• [PASSAGE FOR REVIEW]:
Note: A protected action ballot agent must not contravene a term of a direction given
[...] [my emphasis].
[12] In respect of a protected action ballot agent who is not the AEC, FWA has jurisdiction to determine the voting method(s) to be used.
[13] Section 451 of the Act reads as follows:
451 Timetable for protected action ballot
(1) This section applies if:
(a) the protected action ballot agent is the Australian Electoral Commission; or
(b) FWA has directed the protected action ballot agent to comply with this section.
Note: If this section does not apply, the protected action ballot agent must comply with directions given by FWA in relation to the matters dealt with by this section (see section 450).
(2) As soon as practicable after receiving a copy of the protected action ballot order, the protected action ballot agent must, in consultation with each applicant for the order and the employer of the employees who are to be balloted:
(a) develop a timetable for the conduct of the protected action ballot; and
(b) determine the voting method, or methods, to be used for the ballot. [My emphasis]
[14] Section 451 of the Act preserves for the AEC (and any other protected action ballot agent so directed by FWA, notwithstanding s.450(2)(b) of the Act) to determine the voting method(s) to be used for the protected action ballot.
[15] It appears to me that the general jurisdiction provided to FWA to give directions to the AEC is a reference to the kinds of matters referred to across Sub Division C of Division 8 of Part 3-3 of the Act, and about which FWA might direct the AEC.
[16] I very much doubt that the general power to make directions set out in s.449(2)(d) of the Act is intended to override the particular jurisdiction prescribed for the AEC in s.451(2)(b) of the Act.

• [TASK INSTRUCTIONS]: According to the ruling on protected action ballots, who has jurisdiction to determine the voting method(s) when the protected action ballot agent is not the AEC?

• [GIVEN INFORMATION]:
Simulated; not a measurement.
{"subject": "A step of wet etching: the Ge–Si bond of GeH₂(SiH₃)–SiH₃, attacked in water by HF₂⁻, with 3 further water molecules", "context": "The cluster is a free molecule that stands for one site of SiGe, with no lattice to hold it. The etchant is met in buffered and dilute HF. Clusters and etchants are crossed systematically, so this needn't be a workable etch, and one step's rate isn't a film's etch rate.", "cluster_smiles": "[SiH3][GeH2:1][SiH3:2]", "etchant_smiles": "[F-:3].F", "numbered_atoms": "1 is the centre, 2 leaves it, and 3 or an atom like it attacks. Protons on N, O, S and halogens are free to move, so the names are of the starting forms.", "total_charge": -1, "method": {"search": "A learned potential (OrbMol-v2), with a correction for the solvent that we fitted to DFT, searched at random for the complexes, intermediates and saddles, with protons passing directly or by way of the other molecules. It kept only paths on which the named etchant breaks the named bond, though a water may bind the centre too, and which leave the cluster's other bonds whole. So an attack by another of the molecules, on another bond or on a capping group may be faster. Most of that search ran on a quicker network that we taught to copy the potential, which then refined the lowest. All structures are closed shells, so no path by way of radicals, or of the solid's own electrons and holes, was searched.", "structures_and_vibrations": "B3LYP-D4 in PySCF, in a C-PCM continuum of water with SMD's radii (but at least 2 Å for metals), then converged the lowest candidates, followed each saddle downhill to both its ends by relaxations in short steps, and gave the vibrations, by differences of its forces. Its basis is def2-SVP on H to F, and def2-TZVP on heavier atoms without the main groups' f functions, with diffuse functions on N, chalcogens and halogens. Every structure, vibration and energy here is from DFT or beyond. B3LYP-D4 can misjudge two unlike saddles by 30 kJ/mol against ωB97M-V, so one that it passed over may be lower in that method.", "energies": "Final energies are single points by PySCF, in the def2-TZVPD basis with density fitting, in SMD's continuum of water at 25 °C, with SMD18's radii for Br and I and at least 2 Å for each metal. Elements past Kr have def2's scalar-relativistic core potentials, and there is no other relativity, no spin–orbit coupling and no counterpoise correction. The second continuum is C-PCM, with 1.2 times the van der Waals radii (1.32 Å for H, and at least 2.4 Å for metals) and no surface tensions. The values in a vacuum are on the same structures. There most ions with two or more negative charges don't bind their last electrons, which only the basis holds in. CCSD(T) is a composite estimate of its basis limit in a vacuum, with ωB97M-V's solvation energy added: Hartree–Fock in quadruple zeta, MP2's correlation extrapolated from triple and quadruple zeta (both by PySCF), and Psi4's DLPNO-CCSD(T) less its local MP2 in triple zeta, with its normal cut-offs, but for a tight one on pairs and looser ones on triples. The bases are jun-cc-pV(n+d)Z for H, B to F and Al to Cl, cc-pwCVnZ for the d block, and aug-cc-pwCVnZ less its highest diffuse shell for the heavier p block, with core potentials from Cu on. The d block's outer cores and the heavier p block's d shells are correlated, and other cores are frozen. On 14 small reactions of ours, the local approximation was 0.014 eV (0.6% of their mean size) from canonical CCSD(T) on average, and at most 0.04 eV (3%), and bound every complex a little too weakly.", "charges_and_bond_orders": "Charges, Wiberg's bond orders (both in intrinsic atomic orbitals) and frontier levels are ωB97M-V's in SMD. Atoms are numbered by their lines in that point's own structure, and angles are in degrees.", "free_energies": "A free energy adds to each method's energy the zero-point and thermal terms of a rigid rotor and harmonic oscillator, with Grimme's free-rotor entropy for soft modes, at 1 mol/L. Each state is the lowest arrangement that was found for it, with no symmetry number or entropy of conformers, so values are for one bond. Changes of conformer and of hydrogen bonds, the moves of protons away from an intermediate's centre or within the reactants' and products' complexes, and a metal's uptake of water are all taken to be fast.", "barriers_and_rates": "The barrier is the largest rise in free energy along the path, from the separate reactants, their complex, or any intermediate that is reached before that rise's top. B3LYP-D4, with estimated thermal terms, judges which minima off the path are so reached, and in a few cases in 1,000 a near tie there changes the barrier by 10 to 40 kJ/mol. Rates are Eyring's, with no tunnelling or recrossing. The continuum is that of pure water at 25 °C at every temperature, which is a rough stand-in for a hot or concentrated bath, and its own entropy is counted in the energy. Bringing molecules together costs a gas's entropy here, so a barrier from the separate reactants probably grows too fast with temperature, by roughly 15 kJ/mol in 100 K, and these rates give no reliable activation energy."}, "known_errors": "These calculations missed their check against measurements, in every method. On 31 measured rates of molecules in water, ωB97M-V's barriers are 14 kJ/mol (18%) off on average, which is over a hundredfold in rate. It orders 50 of 53 clearly different pairs of molecules' rates rightly, but its differences are about as far off as the measured ones are large. Against 19 etch rates of Si, Ge and their compounds, each taken as one site's barrier, it's 29 kJ/mol (31%) off, and orders only 16 of 21 clear pairs rightly, so it doesn't predict selectivities. Its 22 activation energies are 30 kJ/mol (51%) too low on average. No molecule tested an oxidation, fluoride's attack on Si, or any bond of Si or Ge but Si–O, and nothing tested HfO₂, ZrO₂, a low-k film or any III–V compound but AlN. For bonds of Ge, ωB97M-V rightly makes SiGe slower than Si in TMAH, but with a barrier 40 kJ/mol (46%) too high. That of Ge in H₂O₂ is 57 (83%) too high, which wrongly makes it slower than Si there, though it really etches far faster. In our own tests, three new searches in place of the one, with a slightly earlier way of choosing the path, moved 102 barriers by 4 kJ/mol (6%) on average, 13 of them by over 10, and by at most 26. Converging and vibrating the structures again in a triple-zeta basis on every atom moved 21 smaller cases' barriers by 1.2 kJ/mol (1.4%) on average, and by at most 4. The forces leave out the grid's response. Adding it, on a finer grid, moved 34 structures' free energies by 0.3 kJ/mol on average (0.4% of a typical barrier), and by at most 3.", "separate_reactants": {"about": "The zero of every level is the cluster alone at 1 mol/L, and the etchant together with its waters at 1 mol/L, each in the continuum.", "cluster": {"centre": "Ge2", "centre's_charge": 0.05, "centre's_neighbours": [{"atoms": "Ge2–Si3", "group": "SiH₃, which leaves", "length_ang": 2.391, "bond_order": 1.0, "charge": 0.44}, {"atoms": "Ge2–Si1", "group": "SiH₃", "length_ang": 2.391, "bond_order": 1.0, "charge": 0.44, "angle_from_the_leaving_atom": 111}, {"atoms": "Ge2–H7", "group": "H", "length_ang": 1.545, "bond_order": 0.97, "charge": -0.07, "angle_from_the_leaving_atom": 109}, {"atoms": "Ge2–H8", "group": "H", "length_ang": 1.545, "bond_order": 0.97, "charge": -0.07, "angle_from_the_leaving_atom": 109}], "highest_filled_eV": -9.633, "lowest_empty_eV": 1.108}, "etchant_with_its_waters": {"molecules": "HF₂⁻ + 3 H₂O", "highest_filled_eV": -11.101}}, "mechanism": "direct: no adduct of the new group was found to lie on the path", "lowest_path_found": [{"point": "the reactants' complex", "molecules": "GeSi₂H₈ + HF₂⁻ + 3 H₂O", "free_energy_at_25_C_kJ_per_mol": {"ωB97M-V": 28.0, "PBE0-D3(BJ)": 29.3, "r²SCAN-D4": 27.5, "LC-ωPBE-D3(BJ)": 28.2, "CCSD(T)": 31.2, "ωB97M-V in C-PCM": 34.0}, "energy_without_thermal_terms_by_ωB97M-V_kJ_per_mol": -20.6, "centre": "Ge2", "centre's_charge": 0.05, "centre's_neighbours": [{"atoms": "Ge2–Si3", "group": "SiH₃, which leaves", "length_ang": 2.39, "bond_order": 1.0, "charge": 0.43}, {"atoms": "Ge2–Si1", "group": "SiH₃", "length_ang": 2.39, "bond_order": 1.0, "charge": 0.43, "angle_from_the_leaving_atom": 111}, {"atoms": "Ge2–H12", "group": "H", "length_ang": 1.547, "bond_order": 0.97, "charge": -0.07, "angle_from_the_leaving_atom": 109}, {"atoms": "Ge2–H13", "group": "H", "length_ang": 1.54, "bond_order": 0.97, "charge": -0.07, "angle_from_the_leaving_atom": 110}]}, {"point": "saddle 1", "what": "Between the two ends of its descents, Ge2–F4 forms, Ge2–Si3 breaks and H17 moves from F5 to Si3.", "unstable_mode_per_cm": "197i", "that_mode_mostly_changes": ["Si3–H17", "F5–H17"], "free_energy_at_25_C_kJ_per_mol": {"ωB97M-V": 159.7, "PBE0-D3(BJ)": 165.5, "r²SCAN-D4": 157.7, "LC-ωPBE-D3(BJ)": 172.8, "CCSD(T)": 178.2, "ωB97M-V in C-PCM": 167.9}, "energy_without_thermal_terms_by_ωB97M-V_kJ_per_mol": 115.1, "centre": "Ge2", "centre's_charge": 0.62, "centre's_neighbours": [{"atoms": "Ge2–Si3", "group": "SiH₃, which leaves", "length_ang": 3.249, "bond_order": 0.17, "charge": -0.04}, {"atoms": "Ge2–Si1", "group": "SiH₃", "length_ang": 2.39, "bond_order": 0.98, "charge": 0.43, "angle_from_the_leaving_atom": 84}, {"atoms": "Ge2–F4", "group": "F", "length_ang": 1.875, "bond_order": 0.49, "charge": -0.61, 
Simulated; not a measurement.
{"case": "N in place of Si at the interface of WSi₂(110) on Si(001)", "method": "The results below are calculated by density functional theory, and not measured. Each follows the name of its functional. The learned potential PET-MAD relaxed 266 starting structures. From its lowest, undistorted sites and displacements of the best, r²SCAN in our DFT code (PAW, 500 eV, Gaussian smearing of 0.1 eV) relaxed 38 to 0.02 eV/Å on a shifted 3×2 k-mesh, and gave the listed sites' values on 6×4. The slab has a dipole correction. Its two ends are held, at the distance that PET-MAD's relaxation or else the clean cell gave, unless r²SCAN's stress across it was over 0.3 GPa and so reset that. HSE06, also in our DFT code, ran on the whole cell at r²SCAN's structures. Its value is its difference from r²SCAN on 2×1, added to r²SCAN's. Taking that on 2×1 with another shift instead moves the energies and shifts that are given by up to 0.07 eV. For 1 of HSE06's sites our DFT code warned that a state with a gap or unpaired electrons might lie lower, which wasn't pursued. Band edges are the bulk crystal's in the same functional, placed in the cell by the potential at its atoms. A site has spin only where a moment is given. Nothing has spin–orbit coupling.", "check_against_measurements": "This method failed its check against measurements: r²SCAN missed 14 segregation and partition energies at silicides and germanides by 0.46 eV (root mean square), against 0.28 eV for guessing zero, though nearly all of those rest on one study each and about half weren't at equilibrium. Its shifts at the lowest site missed 22 measured changes in the effective barrier, mostly at unknown densities of dopant, by 0.26 eV, against 0.29 eV for guessing no change, and had the right sign for only 11 of the 15 that were 0.1 eV or more. No measurement tested the segregation energy from the semiconductor's interior, which site is lowest, the barriers themselves, or any value in HSE06 or at the lower density.", "numerical_checks": "In 24 cases at contacts, r²SCAN single points in VASP came within 0.08 eV of our DFT code's for one segregation energy each and any shift, and a finer k-mesh moved those by up to 0.04 eV. A longer search found no lower site for that energy but for a form of Se in Si that only a dense sheet can take. A slab thinner by a fifth moved four dopants' energies at one contact by up to 0.07 eV from the semiconductor's interior and 0.13 eV from the metal's.", "limits": "This is one ordered interface at 0 K, with one dopant atom in each cell. It has no steps, dislocations, vacancies, clusters or second phases, which can dominate a real sample, and nothing tests whether so much of the dopant would dissolve.", "interface": "Calculated figures here are r²SCAN's, unless another method is named. WSi₂ (C11b, space group I4/mmm, with a = 3.21 and c = 7.80 Å before straining) is laid with its (110) face on Si(001), and its [1 −1 1] direction along the semiconductor's [1 1 0]. The semiconductor has r²SCAN's own lattice, and the contact is strained to fit it, by +2.3% along that direction and −1.9% across it, with a shear strain of 0.3%. This orientation was picked because it fits a small cell, and needn't be the one in which a real film grows. The Si ends in a plane of 6 Si, with 2 bonds between those atoms. The next plane has 1 Si, and the one over it 10 Si and 5 W. At the interface, 1 Si lies off the contact's own sites, and is counted with it. The bonds from the semiconductor to the contact, up to 1.2 times the sum of the covalent radii, are 6 Si–W of 2.44 to 2.66 Å and 4 Si–Si of 2.41 to 2.55 Å. The slab has 29 Å of the semiconductor under 16 Å of the contact. The contact's far face is held on the strained crystal's sites, and is bare. Hydrogen closes every bond of the semiconductor's far face. The learned potential PET-MAD searched over where each crystal ends and how the two lie, with single atoms of W and Si added or removed, and r²SCAN relaxed 10 of its lowest structures. The lowest of those was taken. Short anneals with that potential then found no lower arrangement of the same atoms. The search may have missed a lower structure, and kept only abrupt ones, so any mixing or further reaction of the two crystals is left out. The structure wasn't compared with a measured one.", "definitions": "The segregation energy is that of the cell with N on the lowest site found at the interface, less that with it on the lowest found in one side's interior, both in place of Si. It is negative where the dopant prefers the interface, which reaches from about 3.6 Å under the boundary to 3.3 Å over it. The boundary is the height at which Si, below, meets WSi₂. The energies in sites count from that lowest site at the interface. Every cell is neutral and has one dopant, so in an interior too the dopants form a sheet. Its carriers can pass to the other side, 1 to 2 nm away, so that reference isn't a bulk crystal's at a set Fermi level. The shift is the doped cell's barrier for electrons less the clean cell's, from the electrostatic potential at the deep atoms of each side, so that it includes any band bending in the first 1 to 2 nm. The barrier for holes changes by as much the other way. A barrier lies between the Fermi level and a band edge of bulk Si, and is negative where the Fermi level is in that band. N was also tried in place of W or as an interstitial, with DFT only where the potential put that near the lowest. Sites that replace different atoms are compared at the chemical potentials that the crystals Si and WSi₂ set.", "warnings": ["HSE06 had a coarse k-mesh here, on which other contacts' shifts were up to about 0.1 eV off.", "There is no value at a lower density, so how far the results are from a lone dopant's is untested.", "Some of these results are doubtful; see the notes after them."], "dopant_density_in_1e14_per_cm2": 1.12, "segregation_energy_eV": {"from the interior of Si": {"r2SCAN": -1.48, "HSE06": null}, "from the interior of WSi₂": {"r2SCAN": -3.29, "HSE06": -3.43}}, "electron_barrier_shift_eV": {"r2SCAN": 0.12, "HSE06": 0.14}, "lowest_site_at_the_interface": {"relaxed_in": "r2SCAN", "place": "the first atomic layer of Si", "sort": "in place of Si", "height_over_the_boundary_A": -1.1, "neighbours": "3 Si at 1.76 to 1.86 Å", "replaces_atom": 143, "moved_off_that_site_A": 0.8, "largest_move_of_another_atom_A": 0.7}, "partition_energy_eV": {"inside WSi₂ less inside Si": {"r2SCAN": 1.81, "HSE06": null}}, "barriers_eV": {"r2SCAN": {"clean": {"for electrons": 0.59, "for holes": 0.19}, "doped": {"for electrons": 0.71, "for holes": 0.07}}, "HSE06": {"clean": {"for electrons": 0.83, "for holes": 0.32}, "doped": {"for electrons": 0.97, "for holes": 0.18}}}, "over_all_sorts_of_site_in_r2SCAN": {"lowest_sort": {"at the interface": "as an interstitial", "inside Si": "as an interstitial", "inside WSi₂": "as an interstitial"}, "segregation_energy_eV": {"from the interior of Si": -2.22, "from the interior of WSi₂": -3.8}, "electron_barrier_shift_eV": 0.03}, "sites": [{"relaxed_in": "r2SCAN", "place": "the interior of Si", "sort": "in place of Si", "height_over_the_boundary_A": -15.4, "neighbours": "3 Si at 1.83 to 1.84 Å", "replaces_atom": 63, "moved_off_that_site_A": 0.5, "moment_muB": {"r2SCAN": 1.0}, "counts_as_the_interface": false, "energy_eV": {"r2SCAN": 1.48, "HSE06": null}}, {"relaxed_in": "r2SCAN", "place": "the interior of Si", "sort": "in place of Si", "height_over_the_boundary_A": -15.1, "neighbours": "4 Si at 1.97 to 2.10 Å", "replaces_atom": 63, "counts_as_the_interface": false, "energy_eV": {"r2SCAN": 1.64}, "raises_the_upper_ends_levels_against_the_lowers_by_eV": {"r2SCAN": 0.38}}, {"relaxed_in": "r2SCAN", "place": "the interior of Si", "sort": "as an interstitial", "height_over_the_boundary_A": -13.7, "neighbours": "3 Si at 1.72 to 1.77 Å", "largest_move_of_another_atom_A": 0.7, "moment_muB": {"r2SCAN": 0.9}, "counts_as_the_interface": false, "energy_eV": {"r2SCAN": 1.41}, "raises_the_upper_ends_levels_against_the_lowers_by_eV": {"r2SCAN": 0.27}}, {"relaxed_in": "r2SCAN", "place": "the interior of Si", "sort": "as an interstitial", "height_over_the_boundary_A": -12.4, "neighbours": "3 Si at 1.72 to 1.78 Å", "largest_move_of_another_atom_A": 0.7, "moment_muB": {"r2SCAN": 0.8}, "counts_as_the_interface": false, "energy_eV": {"r2SCAN": 1.4}, "raises_the_upper_ends_levels_against_the_lowers_by_eV": {"r2SCAN": 0.3}}, {"relaxed_in": "r2SCAN", "place": "the seventh atomic layer of Si", "sort": "in place of Si", "height_over_the_boundary_A": -8.0, "neighbours": "3 Si at 1.83 to 1.84 Å", "replaces_atom": 100, "moved_off_that_site_A": 0.5, "moment_muB": {"r2SCAN": 1.0}, "counts_as_the_interface": false, "energy_eV": {"r2SCAN": 1.38}}, {"relaxed_in": "r2SCAN", "place": "the third atomic layer of Si", "sort": "in place of Si", "height_over_the_boundary_A": -3.3, "neighbours": "3 Si at 1.83 to 1.85 Å", "replaces_atom": 141, "moved_off_that_site_A": 0.6, "counts_as_the_interface": true, "energy_eV": {"r2SCAN": 0.28, "HSE06": 0.13}, "electron_barrier_shift_eV": {"r2SCAN": 0.0, "HSE06": 0.0}}, {"relaxed_in": "r2SCAN", "place": "the third atomic layer of 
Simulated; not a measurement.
{"formula": "Ti4V2C3S3", "space_group": "C2/c", "property": "altermagnetism and spin splitting", "method": {"name": "r²SCAN", "program": "dft", "known_error": "Its classing of a given order agreed with a second analysis for all 137 antiferromagnets in our tests, so it is as sure as the calculated order and structure."}, "notes": ["In the calculated order, spins are opposed in all of the V–V pairs at 2.72 Å and in none at 3.51 Å. The real crystal's pattern can be another."], "caution": "The crystal's structure or ground state is in some doubt; see the notes after the results.", "structure": {"cell": {"a": 9.538, "b": 5.508, "c": 11.462, "beta": 106.05}, "sites": [["Ti", "8f", 0.1165, 0.0828, 0.0999], ["Ti", "8f", 0.2164, 0.0831, 0.4], ["V", "8f", 0.0534, 0.4161, 0.9092], ["C", "4c", 0.25, 0.25, 0], ["C", "8f", 0.083, 0.2508, 0.5], ["S", "4e", 0, 0.9072, 0.25], ["S", "8f", 0.1621, 0.4212, 0.2499]], "relaxed_in": "r²SCAN", "starting_structure": "a calculated one from the Open Quantum Materials Database"}, "values": {"is_altermagnet": false, "largest_spin_moment_within_a_sphere_μB": 0.34}, "ground_state": {"method": "r²SCAN", "program": "dft", "energy_above_hull_meV_per_atom": 36, "magnetic_order": "antiferromagnetic", "kind_of_order_is_decided_in_this_method": false}, "notes_on_the_results": {"notes": ["It isn't an altermagnet, since an inversion takes one spin's atoms to the other's, which makes the two spins' bands the same at every k-point. None of the orders that were searched is one.", "The remaining notes are on the crystal's structure and ground state.", "The magnetic order is undecided, since the lowest states are too close to rank with confidence. Only some starts reach its moments, and DFT often gives such a metal moments that the real one lacks, so this one's may not be real."]}}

• [SOLUTION FOR THIS EXERCISE]: FWA